I’m not near the machine now but I think the root problem was kdepimlibs in x86_64 is at version 12.8 and in i586 was at 12.9. For some reason the 12.8 build wasn’t acceptable and it tried to go with the i586 version. There were other issues, but those looked fixable.

caf4926 wrote:

>
> ‘Index of
> /repositories/KDE:/KDE4:/Community/openSUSE_11.0_KDE4_Factory_Desktop’
> (http://tinyurl.com/65tbsr)
> ‘Index of /repositories/KDE:/KDE4:/Factory:/Desktop/openSUSE_11.0’
> (http://tinyurl.com/5mxwaf)
> ‘Index of /repositories/KDE:/KDE4:/Factory:/Extra-Apps/openSUSE_11.0’
> (http://tinyurl.com/5t7aof)
>
> these are the 3 repo’s for 4.1
>
> check what you have, disable any others different to these.
>
> The list may look long but it’s probably easier than you think
>
> A tip is to use the option upgrade all unconditionally
> click cancel and do the same in the next repo and the next, though you
> may not have any marked in one of them.
>
> Then check again
>
> If you still have errors. Just eread carefully what it says, there is
> usually an indication as to where the issue lies.
> Anyway, you can try some options and see how it responds, sometimes
> that helps you see things better. Nothing actuall gets done at this
> point. So you can always just exit and discard changes, and try again.
>
>
who came up with the naming convention for “community” - it’s counter intuitive to the rest of the repos, is this the new standard?
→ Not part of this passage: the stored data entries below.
Relaxed structures: PbZnTe2

Hydrostatic pressure was applied to PbZnTe2. The atoms and the lattice relaxed at each pressure.

PbZnTe2 (P-6m2), at 1 GPa, relaxed in PBE+D3(BJ) (VASP):
{"group": "P-6m2", "cell": {"a": 4.282, "c": 17.377}, "sites": [["Pb", "2h", "1/3", "2/3", 0.3935], ["Te", "2g", 0, 0, 0.2957], ["Te", "2h", "1/3", "2/3", 0.1236], ["Zn", "2g", 0, 0, 0.0856]]}

PbZnTe2 (P-6m2), at 2 GPa, relaxed in PBE+D3(BJ) (VASP):
{"group": "P-6m2", "cell": {"a": 4.233, "c": 16.984}, "sites": [["Pb", "2h", "1/3", "2/3", 0.3932], ["Te", "2g", 0, 0, 0.2919], ["Te", "2h", "1/3", "2/3", 0.1245], ["Zn", "2g", 0, 0, 0.0794]]}

Relaxed surfaces of NpV2O6 (C2/m)

Miller indices refer to the conventional cell with roughly a = 9.7 Å, b = 3.7 Å, c = 6.8 Å, beta = 119.0°. A slab's termination, or an adsorbate's site, needn't be the most stable one. Unless it was free, the lattice is the bulk crystal's, which may come from another functional.

A (201) slab (8 Np, 48 O and 16 V atoms), relaxed in r2SCAN with the first 32 atoms held:
72
Lattice="7.4846 0 0 1.863 10.0218 0 0 0 26.3603" pbc="T T F"
O 3.757 2.527 11.005
O 7.499 2.527 11.005
O 1.881 8.899 11.552
O 5.623 8.899 11.552
V 3.76 0.891 11.658
V 7.502 0.891 11.658
Np 3.756 4.664 11.729
Np 7.499 4.664 11.729
V 3.753 8.437 11.8
V 7.495 8.437 11.8
O 1.89 0.429 11.907
O 5.632 0.429 11.907
O 3.756 6.802 12.453
O 7.498 6.802 12.453
O 1.898 4.144 12.907
O 5.64 4.144 12.907
O 3.752 1.34 13.454
O 7.494 1.34 13.454
O 3.757 8.704 13.907
O 7.499 8.704 13.907
O 3.76 5.055 14.453
O 7.502 5.055 14.453
Np 1.893 0.82 14.631
Np 5.635 0.82 14.631
V 3.759 7.068 14.56
V 7.502 7.068 14.56
V 1.89 4.593 14.702
V 5.632 4.593 14.702
O 1.889 6.606 14.809
O 5.631 6.606 14.809
O 1.892 2.957 15.355
O 5.635 2.957 15.355
O 3.245 8.93 7.673
O 6.986 8.929 7.673
O 1.822 6.338 8.042
O 5.563 6.338 8.042
O 1.849 2.915 8.58
O 5.592 2.915 8.58
Np 1.773 8.537 8.793
Np 5.515 8.537 8.793
V 1.854 4.897 8.91
V 5.596 4.896 8.91
V 3.718 2.431 9.062
V 7.461 2.431 9.062
O 3.727 4.471 9.206
O 7.47 4.471 9.206
O 3.66 0.605 9.447
O 7.402 0.605 9.447
O 3.795 8.051 9.966
O 7.537 8.051 9.966
O 1.86 5.375 10.671
O 5.602 5.375 10.671
O 0.047 0.109 15.69
O 3.79 0.109 15.69
O 3.718 7.454 16.395
O 7.46 7.454 16.394
O 1.99 4.879 16.913
O 5.732 4.879 16.913
O 1.922 1.013 17.154
O 5.664 1.013 17.154
V 1.931 3.053 17.298
V 5.673 3.053 17.298
V 3.796 0.587 17.451
V 7.538 0.588 17.451
Np 1.997 6.969 17.567
Np 5.739 6.968 17.567
O 3.8 2.569 17.78
O 7.542 2.569 17.78
O 1.95 9.168 18.319
O 5.691 9.168 18.318
O 4.268 6.576 18.687
O 8.011 6.577 18.688

A (201) slab (8 Np, 48 O and 16 V atoms), relaxed in r2SCAN with the first 32 atoms held:
72
Lattice="7.4846 0 0 1.863 10.0218 0 0 0 26.3603" pbc="T T F"
O 3.757 2.527 11.005
O 7.499 2.527 11.005
O 1.881 8.899 11.552
O 5.623 8.899 11.552
V 3.76 0.891 11.658
V 7.502 0.891 11.658
Np 3.756 4.664 11.729
Np 7.499 4.664 11.729
V 3.753 8.437 11.8
V 7.495 8.437 11.8
O 1.89 0.429 11.907
O 5.632 0.429 11.907
O 3.756 6.802 12.453
O 7.498 6.802 12.453
O 1.898 4.144 12.907
O 5.64 4.144 12.907
O 3.752 1.34 13.454
O 7.494 1.34 13.454
O 3.757 8.704 13.907
O 7.499 8.704 13.907
O 3.76 5.055 14.453
O 7.502 5.055 14.453
Np 1.893 0.82 14.631
Np 5.635 0.82 14.631
V 3.759 7.068 14.56
V 7.502 7.068 14.56
V 1.89 4.593 14.702
V 5.632 4.593 14.702
O 1.889 6.606 14.809
O 5.631 6.606 14.809
O 1.892 2.957 15.355
O 5.635 2.957 15.355
O 3.576 8.907 7.723
O 6.97 8.912 7.658
O 5.585 6.242 7.985
O 1.861 6.268 8.002
O 1.759 2.811 8.618
O 5.717 2.798 8.629
Np 1.865 8.511 8.794
Np 5.505 8.496 8.767
V 1.867 4.861 8.882
V 5.609 4.852 8.882
V 3.74 2.356 9.045
V 7.488 2.437 9.13
O 3.739 4.379 9.101
O 7.485 4.472 9.227
O 3.683 0.601 9.5
O 7.468 0.652 9.508
O 3.787 7.971 10.005
O 7.511 8.037 10
O 1.89 5.342 10.644
O 5.586 5.336 10.646
O 0.064 0.148 15.715
O 3.759 0.142 15.717
O 3.726 7.534 16.356
O 7.486 7.469 16.36
O 5.666 4.832 16.852
O 1.966 4.883 16.861
O 5.649 1.012 17.133
V 5.646 3.047 17.23
O 1.911 1.105 17.259
V 1.909 3.128 17.315
V 3.782 0.623 17.479
V 7.525 0.632 17.479
Np 2.007 7.01 17.594
Np 5.648 6.995 17.566
O 3.89 2.673 17.743
O 7.417 2.686 17.731
O 5.652 9.238 18.359
O 1.928 9.264 18.375
O 3.936 6.599 18.637
O 8.027 6.593 18.702

A (20-1) slab (6 Np, 36 O and 12 V atoms), relaxed in r2SCAN with the first 18 atoms held:
54
Lattice="6.5265 0 0 2.1377 7.1728 0 0 0 28.026" pbc="T T F"
O 6.828 1.886 12.3
O 7.897 5.473 12.3
V 4.86 2.476 12.838
V 5.929 6.063 12.838
O 3.101 2.992 13.091
O 4.17 6.579 13.091
O 4.27 0.701 13.359
O 5.339 4.287 13.359
Np 1.709 1.467 14.013
Np 2.778 5.054 14.013
O 5.675 2.234 14.667
O 6.744 5.821 14.667
O 1.386 3.529 14.935
O 2.455 7.115 14.935
V 5.085 0.458 15.188
V 6.154 4.045 15.188
O 3.117 1.048 15.726
O 4.186 4.635 15.726
O 1.743 3.403 7.632
O 2.812 6.989 7.632
O 3.905 0.799 8.205
O 4.974 4.385 8.205
V 5.775 0.244 8.407
V 6.844 3.831 8.407
O 6.01 2.13 8.804
O 7.079 5.717 8.804
Np 3.555 2.863 9.133
Np 4.623 6.449 9.133
O 2.08 1.36 10.054
O 3.149 4.946 10.055
O 6.322 0.08 10.181
O 7.39 3.667 10.181
V 6.883 1.869 10.57
V 7.952 5.456 10.57
O 4.813 2.487 11.077
O 5.881 6.073 11.078
O 5.133 0.448 16.949
O 6.202 4.034 16.948
V 3.063 1.065 17.456
V 4.131 4.652 17.456
O 3.623 2.854 17.845
O 4.693 6.441 17.845
O 1.339 1.575 17.972
O 2.407 5.162 17.971
Np 6.391 0.072 18.892
Np 7.46 3.658 18.893
O 3.935 0.805 19.222
O 5.004 4.391 19.222
V 4.17 2.691 19.619
V 5.239 6.277 19.619
O 6.04 2.136 19.821
O 7.109 5.722 19.821
O 2.745 3.119 20.394
O 3.813 6.704 20.394
Relaxed surfaces of LaCu3O4 (Pm-3n)

Miller indices refer to the conventional cell with roughly a = 5.8 Å. A slab's termination, or an adsorbate's site, needn't be the most stable one. Unless it was free, the lattice is the bulk crystal's, which may come from another functional.

A (110) slab (24 Cu, 8 La and 32 O atoms, net moment 2.9 μB), relaxed in r2SCAN:
64
Lattice="5.7468 0 0 0 8.1277 0 0 0 31.8955" pbc="T T F"
O 4.387 0.218 7.948
O 4.233 3.846 7.948
Cu 4.31 2.032 8.064
Cu 2.959 5.042 8.519
Cu 5.661 7.149 8.519
O 1.437 6.096 8.907
La 0.063 4.156 9.685
La 2.811 8.036 9.685
O 4.31 6.096 9.87
O 1.437 2.032 10.043
O 4.31 2.032 10.005
Cu 5.742 0.994 10.887
Cu 2.878 3.07 10.887
O 4.342 4.102 11.813
O 1.462 4.214 11.811
Cu 4.31 6.096 11.838
O 1.411 7.977 11.811
O 4.278 8.089 11.813
Cu 1.437 6.096 11.938
Cu 2.87 1.008 12.752
Cu 0.003 3.056 12.752
O 1.437 2.032 13.694
O 4.31 2.032 13.773
La 0.01 0.01 13.884
La 2.864 4.054 13.884
O 4.31 6.096 13.926
O 1.437 6.096 14.172
Cu 5.736 5.074 15.011
Cu 2.884 7.117 15.011
O 4.306 0.076 15.925
Cu 4.31 2.032 15.917
O 4.314 3.988 15.925
O 1.436 0.09 15.976
Cu 1.437 2.032 15.984
O 1.437 3.974 15.976
Cu 2.869 5.071 16.902
Cu 0.005 7.121 16.902
O 4.31 6.096 17.754
La 2.877 0.01 18.017
La 5.744 4.054 18.017
O 1.437 6.096 17.978
O 1.437 2.032 18.165
O 4.31 2.032 18.179
Cu 5.742 1.008 19.151
Cu 2.879 3.056 19.151
Cu 4.31 6.096 19.955
O 1.481 4.12 20.082
O 4.34 4.209 20.086
Cu 1.437 6.096 20.058
O 4.28 7.983 20.086
O 1.392 8.071 20.082
Cu 2.872 0.988 21.017
Cu 0.001 3.075 21.017
O 1.437 2.032 21.855
O 4.31 2.032 21.875
O 1.437 6.096 22.018
La 2.936 4.14 22.215
La 5.684 8.052 22.215
O 4.31 6.096 22.967
Cu 0.091 5.05 23.356
Cu 2.782 7.141 23.356
Cu 1.437 2.032 23.83
O 1.515 0.211 23.939
O 1.358 3.853 23.939

Al -0.781 -2.354 19.443
N 3.576 -15.394 21.047
In 7.074 -14.02 21.049
N 0.77 -10.535 21.047
In 4.268 -9.161 21.049
N -2.035 -5.676 21.047
In 1.463 -4.302 21.049
In 2.379 -13.5 21.056
N 5.312 -11.145 21.052
In -0.426 -8.641 21.056
N 2.506 -6.286 21.052
In -3.232 -3.782 21.056
N -0.299 -1.427 21.052
Al 4.614 -15.421 22.702
N 5.651 -13.819 22.727
N 2.912 -12.162 22.728
Al 4.819 -12.062 22.706
Al 1.809 -10.562 22.702
N 2.846 -8.96 22.727
N 0.107 -7.303 22.728
Al 2.014 -7.203 22.706
Al -0.997 -5.703 22.702
N 0.041 -4.101 22.727
N -2.699 -2.444 22.728
Al -0.791 -2.344 22.706
N 3.49 -15.346 24.196
In 7.235 -14.05 24.155
In 2.318 -13.649 24.159
N 5.315 -11.054 24.203
N 0.684 -10.487 24.196
In 4.429 -9.191 24.155
In -0.487 -8.789 24.159
N 2.509 -6.195 24.203
N -2.121 -5.628 24.196
In 1.624 -4.332 24.155
In -3.292 -3.93 24.159
N -0.296 -1.336 24.203

The interface (36 Al, 36 In, 30 Lu, 72 N, 60 O and 30 Rb atoms), relaxed in r2SCAN+rVV10:
264
Lattice="-5.0497 -2.9154 0 8.4161 -14.5771 0 0 0 53.76" pbc="T T F"
Rb 4.958 -14.633 7.35
Rb 3.274 -11.717 7.35
Rb 1.591 -8.802 7.35
Rb -0.092 -5.886 7.35
Rb -1.775 -2.971 7.35
O 4.996 -12.663 9.23
O 3.313 -9.748 9.23
O 1.63 -6.832 9.23
O -0.053 -3.917 9.23
O -1.737 -1.001 9.23
O 3.402 -15.527 9.31
O 1.719 -12.611 9.31
O 0.036 -9.696 9.31
O -1.648 -6.781 9.31
O -3.331 -3.865 9.31
Lu 6.741 -13.599 10.31
Lu 5.058 -10.683 10.31
Lu 3.375 -7.768 10.31
Lu 1.692 -4.853 10.31
Lu 0.008 -1.937 10.31
Lu 3.351 -13.613 10.414
Lu 1.668 -10.697 10.414
Lu -0.015 -7.782 10.414
Lu -1.699 -4.866 10.414
Lu -3.382 -1.951 10.414
O 5.065 -14.568 11.538
O 3.382 -11.652 11.538
O 6.707 -11.677 11.502
O 5.024 -8.761 11.502
O 1.698 -8.737 11.538
O 0.015 -5.821 11.538
O 3.34 -5.846 11.502
O -1.668 -2.906 11.538
O 1.657 -2.93 11.502
O -0.026 -0.015 11.502
Rb 3.366 -15.549 13.588
Rb 1.683 -12.634 13.588
Rb 5.05 -12.633 13.588
Rb 0 -9.718 13.588
Rb 3.366 -9.718 13.588
Rb -1.683 -6.803 13.588
Rb 1.683 -6.803 13.588
Rb -3.366 -3.887 13.588
Rb 0 -3.887 13.588
Rb -1.683 -0.972 13.588
O 3.366 -13.605 15.699
O 6.733 -13.605 15.699
O 1.683 -10.69 15.699
O 5.05 -10.69 15.699
O 0 -7.775 15.699
O 3.366 -7.775 15.699
O -1.683 -4.859 15.699
O 1.683 -4.859 15.699
O -3.366 -1.944 15.699
O 0 -1.944 15.699
Lu 5.05 -14.577 16.81
Lu 3.366 -11.662 16.81
Lu 6.733 -11.662 16.81
Lu 1.683 -8.746 16.81
Lu 5.05 -8.746 16.81
Lu 0 -5.831 16.81
Lu 3.366 -5.831 16.81
Lu -1.683 -2.915 16.81
Lu 1.683 -2.915 16.81
Lu 0 0 16.81
O 3.366 -15.549 17.921
O 1.683 -12.634 17.921
O 5.05 -12.633 17.921
O 0 -9.718 17.921
O 3.366 -9.718 17.921
O -1.683 -6.803 17.921
O 1.683 -6.803 17.921
O -3.366 -3.887 17.921
O 0 -3.887 17.921
O -1.683 -0.972 17.921

Se 10.245 -1.533 -4.435
Se 7.433 1.532 -4.417
Se 4.332 4.332 -4.437
Se 4.497 -7.29 -4.3
Se 13.138 -4.525 -4.276
Mg 3.024 0.032 -3.009
Mg 11.751 2.882 -2.986
Mg 8.765 5.873 -2.99
Mg 8.844 -5.88 -2.928
Mg 5.897 -2.936 -2.933
Mg 11.713 -2.913 -2.86
Mg 8.827 -0.016 -2.932
Mg 5.888 2.936 -2.948
Se 10.2 -10.184 -1.599
Se 1.583 -1.572 -1.595
Se 7.267 -7.231 -1.421
Se 4.54 -4.509 -1.427
Se 10.358 -4.493 -1.402
Se 7.293 -1.408 -1.432
Se 4.499 1.404 -1.438
Se 10.377 1.386 -1.435
Se 7.266 4.501 -1.448
In 8.735 2.868 -0.069
In 8.814 -2.951 0.012
Cu 5.884 -0.027 -0.023
Cu 11.772 -0.019 0.004
In 11.753 5.876 -0.026
Se 10.403 -7.301 1.416
Se 4.459 -1.393 1.401
Se 10.373 -1.408 1.434
Se 7.236 1.383 1.415
Se 7.284 -4.486 1.46
Mg 8.878 0.079 2.858

In in place of one Mg atom (Cu6In7Mg11Se24, charge -1), loosely relaxed in r2SCAN:
48
Lattice="2.9457 -8.8372 -5.861 2.9457 8.8372 -5.861 8.8372 -2.9457 5.861" pbc="T T T"
Mg 8.746 0.029 -8.852
Mg 5.899 -2.934 -8.807
In 5.824 2.991 -8.719
Se 4.363 -4.329 -7.33
Se 7.427 -1.539 -7.309
Se 4.153 1.355 -7.05
In 5.942 -5.916 -5.958
Cu 8.837 -2.937 -5.87
In 5.852 -0.105 -5.779
Cu 2.89 2.945 -5.746
Cu 8.906 2.905 -5.747
Se 4.397 -7.508 -4.646
Se 7.428 -4.343 -4.475
Se 10.24 -1.535 -4.45
Se 13.318 -4.331 -4.426
Se 7.457 1.488 -4.422
Se 4.379 4.378 -4.421
Se 4.33 -1.674 -4.34
Mg 8.782 -5.897 -2.966
Mg 5.94 2.947 -2.983
Mg 5.976 -2.947 -2.869
Mg 11.747 -2.949 -2.925
Mg 2.967 -0.041 -2.913
Mg 8.896 0.011 -2.918
Se 7.162 -7.251 -1.529
Se 10.324 -4.495 -1.49
Se 1.422 -1.455 -1.453
Se 4.578 1.378 -1.512
Se 7.298 4.497 -1.454
Se 10.351 -10.375 -1.45
Se 7.368 -1.36 -1.413
Se 10.423 1.402 -1.4
Se 4.717 -4.352 -1.21
In 8.724 -8.809 -0.124
Cu 11.791 -5.852 -0.055
Cu 11.74 5.827 -0.066
In 8.862 -2.954 0.021
In 3.005 -2.894 0.033
Cu 5.906 -0.001 0.011
In 8.844 2.96 -0.014
Se 10.219 -7.171 1.183
Se 7.3 1.422 1.431
Se 7.336 -4.472 1.502
Se 10.35 -1.419 1.531
Se 4.507 -1.33 1.489
Mg 8.866 -5.926 2.917
Mg 5.891 -2.929 2.92
Mg 8.807 0.017 2.963

In in place of one Mg atom (Cu16In17Mg31Se64, charge +1), relaxed in r2SCAN:
128
Lattice="0 -11.7829 -11.722 -11.7829 0 -11.722 11.7829 0 -11.722" pbc="T T T"
Se -1.575 -10.254 -30.695
Cu 2.971 -8.863 -29.281
Se -4.35 -10.251 -27.874
Se 1.545 -10.239 -27.856
Se -1.552 -7.439 -27.855
Mg -2.947 -11.781 -26.364
Mg -0.003 -8.839 -26.351
Mg 5.88 -8.843 -26.378
Mg 2.942 -5.896 -26.362
Se -7.283 -10.394 -24.879
Se -1.401 -10.388 -24.87
Se 4.494 -10.385 -24.87
Se -4.5 -7.294 -24.869
Se 1.396 -7.291 -24.87
Se -1.398 -4.495 -24.874
In 8.794 -8.883 -23.496
In -2.945 -8.836 -23.446
In 2.941 -8.843 -23.446
Cu -5.887 -5.886 -23.44
Cu -0.004 -5.895 -23.44
Cu 5.879 -5.891 -23.441
In 2.943 -2.955 -23.446
Se -10.359 -10.405 -22.05
Se -4.486 -10.381 -22.01
Se 1.399 -10.381 -22.008
Se 7.282 -10.381 -22.002
Se -7.289 -7.297 -22.002
Se -1.405 -7.296 -22.008
Se 4.481 -7.296 -22.01
Se -4.488 -4.485 -22.005
Se 1.402 -4.492 -22.009
Se -1.407 -1.413 -22.01
Mg -2.947 -11.78 -20.51
Mg -5.875 -8.844 -20.509
Mg -0.003 -8.838 -20.512
Mg 5.869 -8.834 -20.51
In 11.781 -8.84 -20.516
Mg -2.944 -5.893 -20.515
Mg 2.941 -5.897 -20.511
Mg 8.802 -5.871 -20.482
Mg -0.008 -2.963 -20.517
Mg -5.895 -2.948 -20.51
Mg 5.888 -2.947 -20.513
Mg 2.975 -0.023 -20.483
Se -7.431 -10.238 -19.013
Se -1.55 -10.235 -19.014
Se 4.335 -10.238 -19.014
Se -10.214 -7.425 -18.972
Se -4.34 -7.44 -19.014
Se 1.546 -7.442 -19.015
Se 7.425 -7.44 -19.014
Se -7.445 -4.347 -19.007
Se -1.551 -4.347 -19.014
Se 4.344 -4.348 -19.017
Se 1.547 -1.559 -19.021
Se -4.342 -1.549 -19.01
Cu -2.946 -8.84 -17.583
Cu 2.941 -8.837 -17.583
Cu 8.809 -8.815 -17.562
In -5.884 -5.893 -17.593
In 0.001 -5.894 -17.594
In 5.881 -5.886 -17.577
Cu -2.948 -2.955 -17.582
Cu 2.951 -2.954 -17.582
Cu 8.826 -2.941 -17.58
In 5.896 -0.008 -17.577
In 11.738 -5.856 -17.541
In 0.04 -0.041 -17.543
Se 1.54 -10.243 -16.153
Se -7.439 -7.426 -16.15
Se -1.545 -7.431 -16.153
Se 1.536 -4.347 -16.153
Se -4.351 -10.239 -16.147
Se 4.345 -7.436 -16.146
Se -4.353 -4.35 -16.146
Se 7.43 -4.35 -16.147
Se -10.238 -4.345 -16.142
Se -7.435 -1.543 -16.147
Se -1.551 -1.549 -16.143
Se 4.345 -1.544 -16.148
Mg -0.003 -8.837 -14.675
Mg 5.897 -8.834 -14.658
Mg -2.946 -5.894 -14.66
Mg 2.946 -5.879 -14.664
Mg -5.894 -2.946 -14.652
Mg 8.829 -0.014 -14.664
Mg 8.821 -5.886 -14.636
Mg 0.001 -2.956 -14.645
Mg 5.886 -2.947 -14.65
Mg 11.775 -2.938 -14.645
Mg 2.954 -0.009 -14.636
Se -1.395 -10.392 -13.166
Se -4.504 -7.283 -13.155
Se 1.389 -7.285 -13.164
Se -7.292 -4.493 -13.154
Se 4.491 -4.498 -13.151
Se -10.379 -1.396 -13.15
Se -4.495 -1.401 -13.154
Se 1.392 -1.401 -13.151
Se 7.286 -1.398 -13.152
Se -1.408 -4.499 -13.148
In 2.985 -8.795 -11.775
Cu 0.018 -5.871 -11.734
In 8.828 -2.953 -11.736
In -2.946 -2.939 -11.722
In 2.95 -2.943 -11.734
Cu -5.883 -0.003 -11.72
Cu -0.001 -0.002 -11.717
Cu 5.881 -0.011 -11.719
Cu 11.759 -0.023 -11.74
Se -1.429 -7.272 -10.325
Se -4.49 -4.491 -10.292
Se 1.401 -4.481 -10.284
Se -7.299 -1.401 -10.293
Se -1.407 -1.401 -10.284
Se 4.482 -1.41 -10.282
Mg 2.964 -5.864 -8.817
Mg 0.002 -2.932 -8.79
Mg 2.938 -0.001 -8.793
Mg 8.813 -0.031 -8.819
Se -1.553 -4.337 -7.295
Se -4.35 -1.547 -7.295
Se 1.547 -1.547 -7.29
Cu 2.944 -2.94 -5.858
In -0.004 0 -5.871
In 5.88 -0.002 -5.873
Se -1.542 -1.546 -4.431
Mg 2.94 0 -2.94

Suse 11.0 x64, Kde 4.1beta (factory repo), Opera 9.x weekly

who came up with the naming convention for “community” - it’s counter intuitive to the rest of the repos, is this the new standard?

Good question. It did cause some mixed up penguins last week when it changed!

I was able to install KDE 4.1 tonight by manually adding individual packages from YaST. Everything seems to work properly, some nice fixes over the rc.

The 1-click installer is still broken; it reported numerous conflicts and missing dependencies (some of which made no sense).

I was using the correct repositories.

It’s an automated build-system, so it has nothing to do with one arch being better supported than the other.

The openSUSE build service is brilliant, but the one drawback is that if a package fails to build, it doesn’t prevent other packages from being built. So you wind up with dependency errors.

The other issue is that there are still some dependency conflicts with the original KDE 4.0 packages included in 11.0, in that if a package is missing (or failed to build) from the build-service for KDE 4.1, Yast will try to resolve using the existing 4.0 packages, which generally leads to heartbreak.

For instance, I ran into a case where ktorrent was installed for KDE 4.0 by default, but they changed the package name for KDE 4.1, which results in a slew of dependency errors when updating, and Yast attempts to downgrade. It’s nothing more than a burp that will eventually be addressed.

But as a rule of thumb, when Yast recommends deleting 100+ packages, it’s best not to permit it. Just click “do not install xxx” that is causing the error. This often happens when you see a package “requiring kde4-xxx < 4.0.60” or some such thing. It means that Yast is picking up the package from the base repositories, which it shouldn’t be doing for 4.1.

Just my 2c…

Cheers,
KV

KV is spot on.

So just be aware that you are venturing in to possible complications. It’s always wise to keep a rock steady backup desktop to fall back on. I have kde3. Although I use build service repos for kde3, it is such a stable system- it never seems to fail.

kde4.1 on the other hand is very new. Packages have been shunted around a bit too. It will all settle down in time.

You might still find some packages installed from 4.0.4 build service which are newer than those provided in the 4.1 factory repo - they will show RED in Yast - software management
You can safely update to roll them back

There are no failing packages for x86_64 or any other architecture. the issue seems to be an Zypp resolver bug for 11.0/x86_64.

In the current KDE:KDE4:Factory build is the version number same for both architectures so the buggy resolver will not suggest an architecture switch because he thinks “higher version is better”.